Celia’s Robot
Margaret Chang
Holiday House, 2009
$16.95, Hardcover
978-0823421817
March 17th, 2012
Genre:
Realistic, Science Fiction
Age: 9+
Description:
Ten-year-old Celia’s got some problems. She gets teased at school for being the
only Asian-looking kid in her town. Her mom, a traveling cellist, and her dad,
a brilliant but busy scientist, are arguing a lot, and she’s finding fifth
grade to be a disaster. It all changes when her dad presents her with a robot
for her birthday. The robot is a prototype he built for Celia to help her
manage her chaotic life (messy room, homework troubles) but it is also a
prototype for a new robotic vision system he’s working on and a new robotic program
for interactivity. Robot can actually learn from Celia. While bossy at first,
Celia comes to think of Robot as a friend too, especially when her parents
leave her alone most of the time. When her dad gets talked into bring Robot to
school for a unit on computers and robotics, he agrees and Robot ends up in the
local newspaper. Celia is worried since her dad has adamantly said no one must
know about it because of some major competition to his company. One day, months
after her birthday, Celia returns home to an empty house during early dismal
due to a major snow storm only to find the electricity is down and Robot is
missing. With both parents out of town because of work, Celia teams up with the
annoying Tim who, in his jealously, told Fisher, her dad’s main competitor,
about the robot. Can they track it down and rescue it before her dad’s work is
permanently gone?
Opinion:
This is an alright book. It is fun to watch Celia interact with her robot and
grow to love it and teach it new things. Her dad does tend to go over the deep
end a bit on protecting it and fails to realize that Celia has his brains to
work with such technology and he could actually be putting that to use by
teaching her about his job and allowing her to have hands on experience.

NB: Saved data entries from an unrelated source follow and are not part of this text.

## beta-TeO3, Nb replacing Te
ML-HSE06 results
remark: further charges may be stable
(0/-) defect level above the top of the valence band: 1.0 eV

## monoclinic Ag2Ga2Se3S [C2, monoclinic], vacancy on the S sublattice
ML-r2SCAN with HSE06 band edges results
remark: further charges may be stable
(0/-) defect level above the top of the valence band: 1.4 eV

## rhombohedral K2Sr(SeO4)2 [R-3m, rhombohedral], C replacing O
ML-r2SCAN with HSE06 band edges results
remark: further charges may be stable
(0/-) defect level above the top of the valence band: 4.5 eV

## orthorhombic AgAlTeSe [I212121, orthorhombic], As replacing Te
ML-HSE06 results
remark: further charges may be stable
(0/-) defect level above the top of the valence band: 0.7 eV

## rhombohedral Li3TeSe3Cl [R3m, rhombohedral], vacancy on the Li sublattice
ML-r2SCAN+rVV10 with HSE06 band edges results
remark: further charges may be stable
(0/-) defect level above the top of the valence band: 0.7 eV

## trigonal Ge3SiO8 [P3221, trigonal], Fe replacing Ge
ML-r2SCAN with HSE06 band edges results
remark: further charges may be stable
(0/-) defect level above the top of the valence band: 3.0 eV

## rhombohedral CaBe3(CO3)4 [R32, rhombohedral], Pd replacing Ca
ML-DD-RSH-CAM results
remark: further charges may be stable
(0/-) defect level above the top of the valence band: 6.5 eV

## triclinic La4Zr3O12 [P1, triclinic], Nb replacing Zr
ML-r2SCAN with HSE06 band edges results
remark: further charges may be stable
(0/-) defect level above the top of the valence band: 4.6 eV

## scheelite ZrGeO4, vacancy on the O sublattice
ML-DD-RSH-CAM results
remark: further charges may be stable
(0/-) defect level above the top of the valence band: 6.1 eV

## orthorhombic CuGaSeS [I212121, orthorhombic], C replacing S
ML-r2SCAN with HSE06 band edges results
remark: further charges may be stable
(0/-) defect level above the top of the valence band: 0.4 eV

## SrAl2Sb2O7 [R32], N on O's site
ML-HSE06 results
remark: further charges may be stable
(0/-) defect level above the top of the valence band: 2.1 eV

## trigonal ZnAl2C2 [P-3m1, trigonal], B replacing C
ML-HSE06 results
remark: further charges may be stable
(0/-) defect level above the top of the valence band: 0.3 eV

## C10H11N3OS [P-1], S on O's site
ML-r2SCAN+rVV10 with HSE06 band edges results
remark: further charges may be stable
(0/-) defect level above the top of the valence band: 3.5 eV

## P [Cmce], Ge on P's site
ML-HSE06 results
remark: further charges may be stable
(0/-) defect level above the top of the valence band: 0.0 eV

## hexagonal BaHfSi3O9 [P-6c2, hexagonal], K replacing Ba
ML-r2SCAN with HSE06 band edges results
remark: further charges may be stable
(0/-) defect level above the top of the valence band: 1.3 eV

## K2Sc2TiS6 [C2/m], S on Ti's site
ML-DD-RSH-CAM results
remark: further charges may be stable
(0/-) defect level above the top of the valence band: 1.7 eV

## rhombohedral DyOF, Mg replacing Dy
ML-r2SCAN with HSE06 band edges results
remark: further charges may be stable; 4f levels left out
(0/-) defect level above the top of the valence band: 1.4 eV

## RhSbS3 [Pnma], Mn on Rh's site
ML-r2SCAN with HSE06 band edges results
remark: further charges may be stable
(0/-) defect level above the top of the valence band: 0.6 eV

## GdLu2H3O3 [Pnma], K on H's site
ML-r2SCAN with HSE06 band edges results
remark: further charges may be stable
(0/-) defect level above the top of the valence band: 3.4 eV

## orthorhombic RbBF4 [Pnma, orthorhombic], vacancy on the F sublattice
ML-r2SCAN with HSE06 band edges results
remark: further charges may be stable
(0/-) defect level above the top of the valence band: 8.6 eV

## ZnAlPS [P3m1], interstitial S
ML-HSE06 results
remark: further charges may be stable
(0/-) defect level above the top of the valence band: 2.1 eV

## monoclinic Ca(SeCN)2 [C2/c, monoclinic], Li replacing Ca
ML-r2SCAN with HSE06 band edges results
remark: further charges may be stable
(0/-) defect level above the top of the valence band: 0.9 eV

## AgAlSe2 [I-42d], Ga on Al's site
ML-HSE06 results
remark: further charges may be stable
(0/-) defect level above the top of the valence band: 2.5 eV

## triclinic Y3Mg2ZnP3S3 [P1, triclinic], C replacing P
ML-HSE06 results
remark: further charges may be stable
(0/-) defect level above the top of the valence band: 0.2 eV

## trigonal Sr3Mg2Cu2As4 [P-3m1, trigonal], Si replacing As
ML-HSE06 results
remark: further charges may be stable
(0/-) defect level above the top of the valence band: 0.0 eV

## hexagonal RhSCN [P63mc, hexagonal], O replacing N
ML-HSE06 results
remark: further charges may be stable
(0/-) defect level above the top of the valence band: 1.8 eV

## orthorhombic Cd4O3Te [Pmn21, orthorhombic], Sb replacing Te
ML-r2SCAN+rVV10 with HSE06 band edges results
remark: further charges may be stable
(0/-) defect level above the top of the valence band: 0.8 eV

## monoclinic Ba2TaN3 [C2/c, monoclinic], vacancy on the Ta sublattice
ML-r2SCAN with HSE06 band edges results
remark: further charges may be stable
(0/-) defect level above the top of the valence band: 2.3 eV

## orthorhombic Ag2BiF5 [Pnma, orthorhombic], vacancy on the Ag sublattice
ML-HSE06 results
remark: further charges may be stable
(0/-) defect level above the top of the valence band: 0.7 eV

## BaCO3 [Pnma], Cl on O's site
ML-r2SCAN with HSE06 band edges results
remark: further charges may be stable
(0/-) defect level above the top of the valence band: 3.7 eV

## tetragonal S4H6CuN3 [I-42d, tetragonal], Te replacing N
ML-r2SCAN+rVV10 with HSE06 band edges results
remark: further charges may be stable
(0/-) defect level above the top of the valence band: 1.8 eV

## monoclinic Te6As2PtS3O15 [Cm, monoclinic], vacancy on the Pt sublattice
ML-r2SCAN+rVV10 with HSE06 band edges results
remark: further charges may be stable
(0/-) defect level above the top of the valence band: 0.7 eV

Unfortunately, when Robot is kidnapped the story goes a bit into inconceivable
land as the two ten-year-old kids in the middle of a massive snow storm which
has caused the whole town to shut down get on the one working bus which takes
them to a train station where they go to Boston, find the building where
Fisher’s corporation is located, brake in, and get caught. It’s a little too
much for suspension of disbelief—they are 10! The story ends happily with
everyone reunited and Celia and Tim get to help her dad repair Robot, which
Celia decides to give to Tim because he needs Robot more than she does.